High availability (HA) systems monitor components, detect failures, and restart resources. HA features are applied automatically without human intervention; however, they require additional backup components to restore an application on in case it fails. For example, if a virtualization server fails, the VMs it hosts will restart on different equivalent hardware. The downtime in this case will be almost the same as the time it takes to restart the instances.
HA typically requires a shared data storage, a pool of computing resources, and an orchestrator that selects a cluster node to start an instance on.
Disaster recovery (DR) includes workflows and human resources an organization needs to recover from a massive disruption, such as a power outage, fire in a data center, or cyber attack.
DR goes beyond high availability and does not depend on the data center or any other system level.

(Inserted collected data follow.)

When undoped AlSb (F-43m) is measured, the band gap is 1.6 eV. Calculations on Pb substituting for Al in aluminum antimonide (substitution level 1/27) with GGA-PBEsol yield a calculated widest gap near the Fermi level of 0.240 eV and a calculated gap between filled and empty levels of 0.000 eV.
In the lab, Ge0.6Si0.4 (alloy, amorphous) shows an optical gap of 1.53 eV (film, hydrogenated (about 10 at.% H), E04 gap (absorption 10^4 cm-1), photothermal deflection spectroscopy). With PBE0-1/3, we obtain for ordered Ge0.6Si0.4 in Imm2, orthorhombic a calculated widest gap near the Fermi level of 1.931 eV and a calculated gap between filled and empty levels of 1.931 eV.
With r²SCAN, we obtain for a neutral V-on-Te antisite in Cu3VS2Te2 in Cmm2 (32-atom cell) a calculated widest gap near the Fermi level of 0.545 eV and a calculated gap between filled and empty levels of 0.545 eV.
With HSE06, we obtain for a neutral S vacancy (site 2 of 2) in Pb4S3Se in R-3m (32-atom cell) a calculated widest gap near the Fermi level of 0.256 eV, a calculated gap between filled and empty levels of 0.256 eV, a net spin moment of the cell of 0.000 μB and a largest spin moment on one atom of 0.000 μB.
Calculations on Ga substituting for Zn (next to 4 Te) in ordered ZnSe0.25Te0.75 in Pmm2, orthorhombic (substitution level 1/16) with HSE06 yield a calculated widest gap near the Fermi level of 1.731 eV and a calculated gap between filled and empty levels of 0.000 eV.
Calculations on Sb2Se2Te in R-3m, rhombohedral with DD-r2SCANH yield a calculated widest gap near the Fermi level of 0.774 eV and a calculated gap between filled and empty levels of 0.774 eV.
With DSH, we obtain for AlAgSe2O8 in C2/m, monoclinic a calculated widest gap near the Fermi level of 6.182 eV and a calculated gap between filled and empty levels of 6.182 eV.
With OFR2, we obtain for As substituting for O (3-fold site) in YSeO3F in P21/m, monoclinic (16.7% As doping) a calculated widest gap near the Fermi level of 2.004 eV and a calculated gap between filled and empty levels of 0.000 eV.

It also implies distributing load across multiple geographically distributed locations, e.g., in a disaster recovery data center.
DR also dictates that all components should be independent to avoid situations where disaster recovery is impossible after a system or human error. Therefore, a cluster spread across multiple sites or any similar implementation are not disaster recovery solutions; they are more likely to fall within the scope of business continuity practices.
vCloud Director and Yandex Cloud ensure high fault tolerance and have similar architecture. However, unlike VMware, using geographic redundancy in Yandex Cloud does not require additional modules or settings.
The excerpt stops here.